Readers write in from Noida, Baruipur and Calcutta
Mahasweta Devi.

The Telegraph   |   Published 07.09.21, 01:52 AM

Muffled voices

Sir — The removal of works by two Dalit authors, Bama and Sukartharini, as well as of Mahasweta Devi’s “Draupadi” from the undergraduate English syllabus of Delhi University on the flimsy ground of “culture and ethics” is indicative of institutional bias against certain kinds of writing (“Far from epic”, Aug 31).

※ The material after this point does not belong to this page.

Surrogate-model predictions:

[ML-r²SCAN+rVV10 with HSE06 band edges] Ima2 Ba2In2O5(100) on Pm-3m CsCl(110): ΔE_v (Ba2In2O5 relative to CsCl) = 2.78 eV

According to the registrar, who defended the decision, the syllabus cannot include works of literature that may “hurt the sentiments of any individual” or have the potential to make “students hate the military”. 

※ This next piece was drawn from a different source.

At the ML-r2SCAN level, Ti₃AlC₂ on a GaAs (100) substrate shows an interfacial energy of -0.8 J/m2.
According to ML-r2SCAN+rVV10, KOsOF4 (space group C2/m) has an effective hole mass of 4 m_0.
According to ML-HSE06, Sr₃BeCd₂O₁₀ (space group #160) has an estimated VBM–CBM gap of 3.4 eV.
At the ML-r2SCAN level, the (101̄) face of AgH₇C₅O₂ (space group #14) shows a surface energy σ of 0.1 J/m2.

If the university is worried that certain works might hurt the sentiments of the upper castes, then by that logic the works of Munshi Premchand, especially “Sadgati”, which is a scathing commentary on the caste system in India, should not be taught either.

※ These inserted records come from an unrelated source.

ML-HSE06, on the structure from r²SCAN+U gives CuGeO3 (P4/nmm) an optical permittivity ε_opt of 3.35.
ML-r²SCAN predicts that the TaNi2Ga/6H-SiC(000-1) contact has an energy per unit interface area of 1.67 J/m^2.
ML-r²SCAN+rVV10 gives Ag(111) deposited on PbWO4(101) (remark: this method failed a lab check) a W_sep of 0.51 J/m^2.
ML-r²SCAN+rVV10 gives glassy GeTeS (atomic ratio Ge:Te:S = 18:64:18) (remark: a learned potential made the glass) a density (d) of 4.95 g/cm^3.
ML-r²SCAN predicts that I dissolved in Cu at 400 K has a ΔG_seg (bulk → GB) of -1.32 eV.
ML-r²SCAN gives YMg2FeGe2 (P63/mmc) a plasma frequency ω_p of 2.04 eV.
ML-r²SCAN+rVV10 predicts that amorphous Al63La32Ta5 oxide (remark: a learned potential made the glass) has a density (d) of 4.70 g/cm^3.
ML-r²SCAN+rVV10 predicts that Im-3m Cr(100) on F-43m HoNiSb(110) (remark: this method failed a lab check) has a W_sep of 2.24 J/m^2.
ML-r²SCAN predicts that Cu5Ag (Cmmm) has a plasma frequency ω_p of 8.63 eV.
ML-r²SCAN predicts that Mg2Sc2Zn7Co8Au3 (Cmcm) has an estimated bandgap of 0.00 eV.
ML-r²SCAN+rVV10 gives C2/m Sr2Ru3O10(100) deposited on P-4m2 AlInAs2(100) [zincblende (110)] (remark: this method failed a lab check) a W_sep of 1.71 J/m^2.
ML-r²SCAN gives Sr5(BO3)3F (Pnma) an electron band mass of 0.54 mₑ.
ML-r²SCAN+D4 gives NdAl3O6 (Pbca) (remark: 4f levels left out) an estimated bandgap of 5.10 eV.
ML-r²SCAN predicts that glassy Si–La–O–N (36.8 at.% Si, 1.9 at.% La, 30.6 at.% O and 30.6 at.% N) (remark: a learned potential made the glass) has a static relative permittivity of 7.28.
ML-r²SCAN predicts that Ca8Y16Pd6Ru3 (C2/m) has an estimated bandgap of 0.00 eV.
ML-r²SCAN predicts that Na2ZnSiS4 (I-4) has a static ε_r of 8.1.
ML-r²SCAN+rVV10 with HSE06 band edges gives Ni(001) deposited on BeO(11−20) an electron barrier height of 5.15 eV.
ML-r²SCAN gives Mo9As11 (P6_3/m) (remark: without LO-TO splitting) a top zone-centre optical mode of 315 cm⁻¹.
ML-r²SCAN gives MnY2Pt (F-43m) a ΔH_f of -0.61 eV/atom.
ML-PBEsol gives BaTa2Sb2O9 (Fmm2) an estimated bandgap of 2.09 eV.
ML-DD-r²SCANH with spin-orbit coupling gives Li9PdPb2O10 (Cmc2_1) an estimated bandgap of 2.90 eV.
ML-PBEsol predicts that the (120) surface of TiV2Ga (Ama2) has a work function φ of 4.04 eV.
ML-r²SCAN gives TaSb (C2/m) a bulk elastic modulus of 122 GPa.
ML-r²SCAN predicts that the Pt7Cu/ZnS(110) contact has an energy per unit interface area of 1.11 J/m^2.
ML-r²SCAN+rVV10 predicts that In2AlAsP2 (Cc) (at a temperature of 300 K) has a phonon thermal conductivity of the isotopically pure crystal of 22.5 W/m·K.
ML-r²SCAN gives ScTa5Ti5ZnC5 (P6_3/mmc) an estimated bandgap of 0.00 eV.
ML-r²SCAN gives Na7LiPtO6 (P2_1/c) an electron band mass of 13.7 mₑ.
ML-r²SCAN gives Ba3MgCa2W2O12 (P1) (remark: without LO-TO splitting) a top zone-centre optical mode of 842 cm⁻¹.
ML-HSE06 gives glassy Al–Si–Sr–O–N (20.1 at.% Al, 14.6 at.% Si, 4.7 at.% Sr, 53.3 at.% O and 7.3 at.% N) (remark: a learned potential made the glass) an estimated bandgap with tail states of 4.58 eV.
ML-r²SCAN+rVV10 gives Zn(0001) deposited on ThO2(110) (remark: this method failed a lab check) a W_sep of 0.96 J/m^2.
ML-r²SCAN gives amorphous Ge45Se24Te31 (remark: a learned potential made the glass) a static relative permittivity of 25.4.
ML-r²SCAN+rVV10 gives a single Ge ↔ As site swap in Ge2As2S7 (Pba2) (charge: 0) a total energy change on exchanging the positions of two nearby atoms of 1.46 eV.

Mahasweta Devi’s “Draupadi” is crucial in exposing institutionalized violence faced by tribal communities in India. Replacing the works of Dalit writers with those of an upper-caste writer — Ramabai in this case — will result in a further exclusion of marginalized voices. The university must rethink its decision to remove these texts. Students should be exposed to a wide range of literary works so that they can have a greater understanding of the social realities in India.

S.S. Paul, 

Sir — The deletion of Mahasweta Devi’s short story, “Draupadi”, and the works of two Dalit writers, Sukartharini and Bama, from the English honours syllabus
of Delhi University is unfortunate. “Draupadi” is a disquieting account of the plight of a Santhal woman, Dopdi Mejhen, who is captured on suspicion of being a Naxal and is raped by the military. The seminal work was eventually translated by the literary theorist, Gayatri Chakravorty Spivak, and has been a part of the DU undergraduate syllabus since 1999.

The reach and importance of the work is such that it had inspired Manipuri women to strip in public in 2004 to protest against the rape and killing of a woman by the armed forces. These works have now been replaced by Begum Rokeya’s “Sultana’s Dream” and the life and works of an upper-caste writer, Ramabai.

In response to this decision, 15 members of the university’s academic council have rightly submitted a dissent note against the functioning of the oversight committee. Several academics as well as politicians, including the chief minister of Tamil Nadu, M.K. Stalin, have condemned this decision.

The history of the Indian subcontinent is rife with shameful instances of oppression and violence. The removal of these works amounts to the silencing of marginalized voices.

Ashoke Basu,

Sir — Removing certain texts from the syllabus cannot erase India’s contentious past. DU must include the works of Dalit writers if it hopes to provide a well-rounded education.

Amita Saha,


Unsafe city

Sir — Two Indian cities — New Delhi and Mumbai — were recently featured on the Safe Cities Index 2021. While both were ranked at the bottom, it was nonetheless a surprise to see New Delhi included at all. Those of us who have lived in or travelled to Delhi know how unsafe it is, especially for women, compared to cities like Calcutta or Pune. Delhi may rank higher in parameters such as health or infrastructure, but none of this can make up for physical safety. In that aspect, Delhi is unlikely to feature on the personal safety list of Indian citizens.